Although I said I like the idea, much of the claimed novelty in HierT2S, specifically the hierarchical modeling of parts in 3D objects, is conceptually similar to prior works like StructureNet, PartNet, and Hierarchical Surface Prediction. This reduces the originality of HierT2S, positioning it as an incremental advance that mainly adds diffusion-based modeling to a well-explored framework. I expect to see different designs for the diffusion process that fit more into the idea of the hierarchical graph instead of just treating those decomposed information as conditions of different scales.
The model's hierarchical parsing approach assumes well-organized, descriptive text inputs, which may limit its robustness with less structured or ambiguous text. This makes it potentially less adaptable to a variety of real-world input scenarios compared to more flexible models that handle less structured data.
Evaluated solely on the Text2Shape dataset, HierT2S may lack robustness across diverse or complex categories, especially as hierarchical part relationships become more intricate. However, I understand that the paired text-3D dataset with detailed description is very limited. In that case, I suggest the authors incorporate the conditions of different models in this framework (e.g., combining shape completion, image-to-3D, and text-to-3D) to show more capability of this work. Current experiments and demonstrations are too narrow.

问题

What would happen if using a 2D captioning model to generate pseudo captions for images rendered from 3D models as training data of the text input, just like what TAPS3D (CVPR 2023) and TPA3D (ECCV 2024)? Does that help enlarge the capability of HierT2S, or does your text parsing network fail due to over-noisy text descriptions?
Following the last question, if your network fails to face the above situation, how can we apply it to real-world applications if there's only Text2Shape suits your method? If not, why are only experiments of Text2Shape shown in this paper while you can generate pseudo captions for training on other classes of objects?
How does your model deal with ambiguous descriptions, noisy descriptions, or over-complex ones? Can you provide some examples?
What's the limitations of this work?

审稿意见

评分: 6置信度: 32024-11-03

Current text-to-shape models struggle with generating complex shapes with detailed descriptions, especially as they pertain to parts. This paper introduces a way to do this by generating a hierarchical tree representation of text, paired with a conditional diffusion model, to better capture the relationship between text and the 3D shape parts. Experiments show that HierT2S is able to preserve structural consistency and support progressive shape manipulation.

优点

The method seems to be well motivated, and the hierarchical structure modeling method seems to align the structure of language and 3D parts. The method enables part-level shpae manipulation, whcih allows for fine-grained control over shape edits (although I have some concerns outlined in the weaknesses section). The paper demonstrates strong empirical results on the Text2Shape dataset, and can be extended to other larger existing datasets, like ShapeTalk.

缺点

The method does not seem to produce part-disentangled edits -- For instance, in Figure 6, adding armrest to the chair changes the thickness of the legs, the width and the shape of the back as well.

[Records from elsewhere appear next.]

First-principles data

| Compound | Space group | Case | Theory | Remark | Result | experiment |
|---|---|---|---|---|---|---|
| jeppeite (potassium hexatitanate) | - | - | r²SCANh | - | computed band gap 4.21 eV | band gap = 3.5 eV (powder) |
| In2CuAsTe2 | No. 119 | - | r²SCAN+rVV10 | - | lattice thermal conductivity along a at 300 K by the Boltzmann equation in r2SCAN 9.80 W/(m K); lattice thermal conductivity along b at 300 K by the Boltzmann equation in r2SCAN 9.80 W/(m K); lattice thermal conductivity along c at 300 K by the Boltzmann equation in r2SCAN 6.61 W/(m K); free path beyond which half of the heat is carried at 300 K by the Boltzmann equation in r2SCAN 133.4 nm; mean lattice thermal conductivity with one isotope of each element at 300 K by the Boltzmann equation in r2SCAN 8.82 W/(m K); share of the heat-carrying phonons' scattering that is by four-phonon collisions at 300 K by the Boltzmann equation in r2SCAN 17.8 % | - |
| ScZr3N4 | Cmmm | spin-orbit: if heavy | r²SCAN | - | resistivity at 300 K of a square wire 8 nm wide in r2SCAN, with any correction for spin-orbit coupling 24.3 μΩ cm | - |
| perovskite praseodymium gallate | - | - | r²SCAN | - | lattice thermal conductivity along a at 300 K by the Boltzmann equation in r2SCAN 5.08 W/(m K); lattice thermal conductivity along b at 300 K by the Boltzmann equation in r2SCAN 5.77 W/(m K); lattice thermal conductivity along c at 300 K by the Boltzmann equation in r2SCAN 6.56 W/(m K); free path beyond which half of the heat is carried at 300 K by the Boltzmann equation in r2SCAN 43.6 nm; mean lattice thermal conductivity with one isotope of each element at 300 K by the Boltzmann equation in r2SCAN 5.83 W/(m K); share of the heat-carrying phonons' scattering that is by four-phonon collisions at 300 K by the Boltzmann equation in r2SCAN 5.1 % | - |
| HgCu2SiS4 | No. 121 | - | r²SCAN | - | net magnetic moment 0.00 μB/atom | - |
| Cs5Ga3Se7 | C2/m | - | r²SCAN+rVV10 | - | formation energy -1.24 eV/atom | - |
| InSc2O | No. 63 | temperature: 300, grain: 20, mass of: In, mass: 37.7 | Boltzmann equation in r²SCAN, with In's mass set to 37.7 | without scattering by electrons; metallic, and in good metals electrons carry most of the heat; the lattice part leaves out scattering by electrons, so may be too high | mean lattice thermal conductivity at 300 K by the Boltzmann equation in r2SCAN, with one element's mass changed 16.02 W/(m K); lattice thermal conductivity in its best direction at 300 K by the Boltzmann equation in r2SCAN, with one element's mass changed 21.12 W/(m K); lattice thermal conductivity in its worst direction at 300 K by the Boltzmann equation in r2SCAN, with one element's mass changed 6.53 W/(m K); ratio of the best direction's lattice thermal conductivity to the worst's at 300 K by the Boltzmann equation in r2SCAN, with one element's mass changed 3.24; mean lattice thermal conductivity with one isotope of each element at 300 K by the Boltzmann equation in r2SCAN, with one element's mass changed 16.04 W/(m K); lattice thermal conductivity along a at 300 K by the Boltzmann equation in r2SCAN, with one element's mass changed 20.42 W/(m K) | - |
| Cs2LiLaB2O6 | No. 57 | - | Boltzmann equation in the hybrid HSE06 | - | share of the lattice thermal conductivity that is tunnelling between modes at 300 K by the Boltzmann equation in HSE06 41.78 %; ratio of the best direction's lattice thermal conductivity to the worst's at 300 K by the Boltzmann equation in HSE06 1.67; lattice thermal conductivity in its worst direction at 300 K by the Boltzmann equation in HSE06 0.61 W/(m K); mean width of the phonons, as a share of their frequency, at 300 K by the Boltzmann equation in HSE06 6.98 %; mean lattice thermal conductivity in HSE06 at 300 K 0.799 W/(m K) | - |
| Ni2Sc5Sb | No. 140 | - | r²SCAN | - | density 4.86 g/cm³; energy above competing phases 15 meV/atom; cohesive energy 4.57 eV/atom; states at Fermi level 0.82 per eV per atom | - |
| ordered MgTe0.75S0.25 | No. 25 | - | r²SCAN, of the electrons alone, at long wavelengths | - | birefringence 0.003; refractive index 2.187 | - |
| V2SiO5 | No. 70 | - | r²SCAN+U | - | density 3.88 g/cm³; energy above competing phases -11 meV/atom | - |
| Ag2GeSeS2 | No. 36 | - | HSE | - | computed least direct gap 1.46 eV | - |
| WCdMg2O6 | No. 146 | - | r²SCAN with the gap of HSE06, with independent particles | - | highest principal long-wave refractive index 2.07; energy of the single oscillator that stands for its dispersion 8.1 eV | - |
| In5CuS8 thiospinel | - | (110) face | r²SCAN+rVV10 | - | surface energy 0.62 J/m2 | - |
| CuZr2Si4 | No. 63 | - | r²SCAN | - | computed band gap 0.00 eV | - |
| Zn2ZrGe2 | No. 164 | - | r²SCAN+rVV10 | - | density 6.70 g/cm³; energy above competing phases 88 meV/atom; cohesive energy 3.80 eV/atom; states at Fermi level 0.17 per eV per atom | - |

DFT results

PBEsol+DMFT predicts that orthorhombic La2Co4AsP3 [Amm2, orthorhombic] has a largest paramagnetic-state d-shell local moment at long times of 0.384 μ_B, a largest instantaneous d-electron local moment of 1.416 μ_B and a quasiparticle mass enhancement 1/Z of 1.623.
PBEsol+DMFT gives NaPVO4 [I-4] a largest paramagnetic-state d-shell local moment at long times of 2.914 μ_B and a largest instantaneous d-electron local moment of 2.976 μ_B.
PBEsol+DMFT predicts that C38-type manganese aluminum germanide (-1% uniaxial strain along [001]) has a largest paramagnetic-state d-shell local moment at long times of 2.073 μ_B and a largest instantaneous d-electron local moment of 2.658 μ_B.
PBEsol+DMFT gives Mg2Ni [I4/mcm] a largest paramagnetic-state d-shell local moment at long times of 0.021 μ_B, a largest instantaneous d-electron local moment of 0.833 μ_B and a quasiparticle mass enhancement 1/Z of 1.088.
PBEsol+DMFT predicts that tetragonal BaSrCaRuO6 [I-4, tetragonal] has a largest paramagnetic-state d-shell local moment at long times of 1.406 μ_B, a largest instantaneous d-electron local moment of 2.088 μ_B and a quasiparticle mass enhancement 1/Z of 2.212.
PBEsol+DMFT predicts that tetragonal In2Sc5TiAg4 [I4/mmm, tetragonal] has a largest paramagnetic-state d-shell local moment at long times of 1.476 μ_B and a largest instantaneous d-electron local moment of 2.069 μ_B.
PBEsol+DMFT predicts that monoclinic Ti2SSeTe2 [Pm, monoclinic] (on the lattice of Hf2SSeTe2) has a largest paramagnetic-state d-shell local moment at long times of 0.093 μ_B, a largest instantaneous d-electron local moment of 1.477 μ_B and a quasiparticle mass enhancement 1/Z of 1.163.
PBEsol+DMFT gives hexagonal NbAl5 [P6322, hexagonal] a largest paramagnetic-state d-shell local moment at long times of 0.227 μ_B, a largest instantaneous d-electron local moment of 1.766 μ_B and a quasiparticle mass enhancement 1/Z of 1.092.
PBEsol+DMFT gives tetragonal BaFeRhP2 [I-4m2, tetragonal] (-0.5% uniaxial strain along [001]) a largest paramagnetic-state d-shell local moment at long times of 0.197 μ_B, a largest instantaneous d-electron local moment of 1.754 μ_B and a quasiparticle mass enhancement 1/Z of 1.218.
PBEsol+DMFT gives tetragonal CaCo2Si2 [I4/mmm, tetragonal] a largest paramagnetic-state d-shell local moment at long times of 0.065 μ_B, a largest instantaneous d-electron local moment of 1.349 μ_B and a quasiparticle mass enhancement 1/Z of 1.208.
PBEsol+DMFT gives cubic Ru2Si [Fm-3m, cubic] a largest paramagnetic-state d-shell local moment at long times of 0.193 μ_B, a largest instantaneous d-electron local moment of 1.510 μ_B and a quasiparticle mass enhancement 1/Z of 1.270.
PBEsol+DMFT predicts that tetragonal Ba2V2Se2OF2 [I4/mmm, tetragonal] (+1.5% uniaxial strain along [100], other dimensions held) (remark: not the ground state) has a largest paramagnetic-state d-shell local moment at long times of 2.918 μ_B and a largest instantaneous d-electron local moment of 3.018 μ_B.
PBEsol+DMFT gives trigonal VWP2 [P-3m1, trigonal] a largest paramagnetic-state d-shell local moment at long times of 0.157 μ_B, a largest instantaneous d-electron local moment of 1.845 μ_B and a quasiparticle mass enhancement 1/Z of 1.164.
PBEsol+DMFT gives hexagonal Sc3Pd2Al3Si [P-62m, hexagonal] a largest paramagnetic-state d-shell local moment at long times of 0.000 μ_B, a largest instantaneous d-electron local moment of 0.748 μ_B and a quasiparticle mass enhancement 1/Z of 1.003.
PBEsol+DMFT gives rhombohedral ZrTi3Te8 [R-3m, rhombohedral] (-1% uniaxial strain along [1-100]) a largest paramagnetic-state d-shell local moment at long times of 0.131 μ_B, a largest instantaneous d-electron local moment of 1.536 μ_B and a quasiparticle mass enhancement 1/Z of 1.129.
PBEsol+DMFT gives Pt3Pd3Ge2Si [P-6] a largest paramagnetic-state d-shell local moment at long times of 0.007 μ_B, a largest instantaneous d-electron local moment of 0.732 μ_B and a quasiparticle mass enhancement 1/Z of 1.011.
PBEsol+DMFT gives TiAuGa [F-43m] a largest paramagnetic-state d-shell local moment at long times of 0.052 μ_B and a largest instantaneous d-electron local moment of 1.627 μ_B.
PBEsol+DMFT predicts that trigonal WMoSSe3 [P3m1, trigonal] has a largest paramagnetic-state d-shell local moment at long times of 0.036 μ_B and a largest instantaneous d-electron local moment of 1.744 μ_B.
PBEsol+DMFT predicts that orthorhombic VCu5 [Cmmm, orthorhombic] (remark: not the ground state) has a largest paramagnetic-state d-shell local moment at long times of 2.499 μ_B and a largest instantaneous d-electron local moment of 2.930 μ_B.
PBEsol+DMFT predicts that Rh2CdMg3 [Cmmm] has a largest paramagnetic-state d-shell local moment at long times of 0.063 μ_B, a largest instantaneous d-electron local moment of 0.957 μ_B and a quasiparticle mass enhancement 1/Z of 1.079.
PBEsol+DMFT predicts that rhombohedral nickel metasilicate (NiSiO3) [R-3, rhombohedral] has a largest paramagnetic-state d-shell local moment at long times of 1.883 μ_B and a largest instantaneous d-electron local moment of 1.913 μ_B.
PBEsol+DMFT predicts that orthorhombic InGaV2As4 [Amm2, orthorhombic] has a largest paramagnetic-state d-shell local moment at long times of 2.191 μ_B and a largest instantaneous d-electron local moment of 2.595 μ_B.
PBEsol+DMFT predicts that tetragonal Ba2VO4 [I4/mmm, tetragonal] (+2% biaxial strain in the (100) plane) has a largest paramagnetic-state d-shell local moment at long times of 0.959 μ_B and a largest instantaneous d-electron local moment of 1.560 μ_B.
PBEsol+DMFT gives rhombohedral NiAl4 [R-3m, rhombohedral] a largest paramagnetic-state d-shell local moment at long times of 0.056 μ_B, a largest instantaneous d-electron local moment of 0.943 μ_B and a quasiparticle mass enhancement 1/Z of 1.081.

Some prior work in this area have shown that part-disentanglement can naturally emerge from training with natural language (https://arxiv.org/abs/2112.06390 and https://arxiv.org/abs/2212.05011). Are any of the regularizations/tricks applied in these papers applicable to improving the part-disentanglement of the edits in your method?

问题

Could the method be used with contrastive utterances used to discriminate between two shapes? If so, it also means that you can leverage a much larger set of utterance data existing in larger datasets like the one used in https://changeit3d.github.io/.

撤稿通知

2024-11-14

I have read and agree with the venue's withdrawal policy on behalf of myself and my co-authors.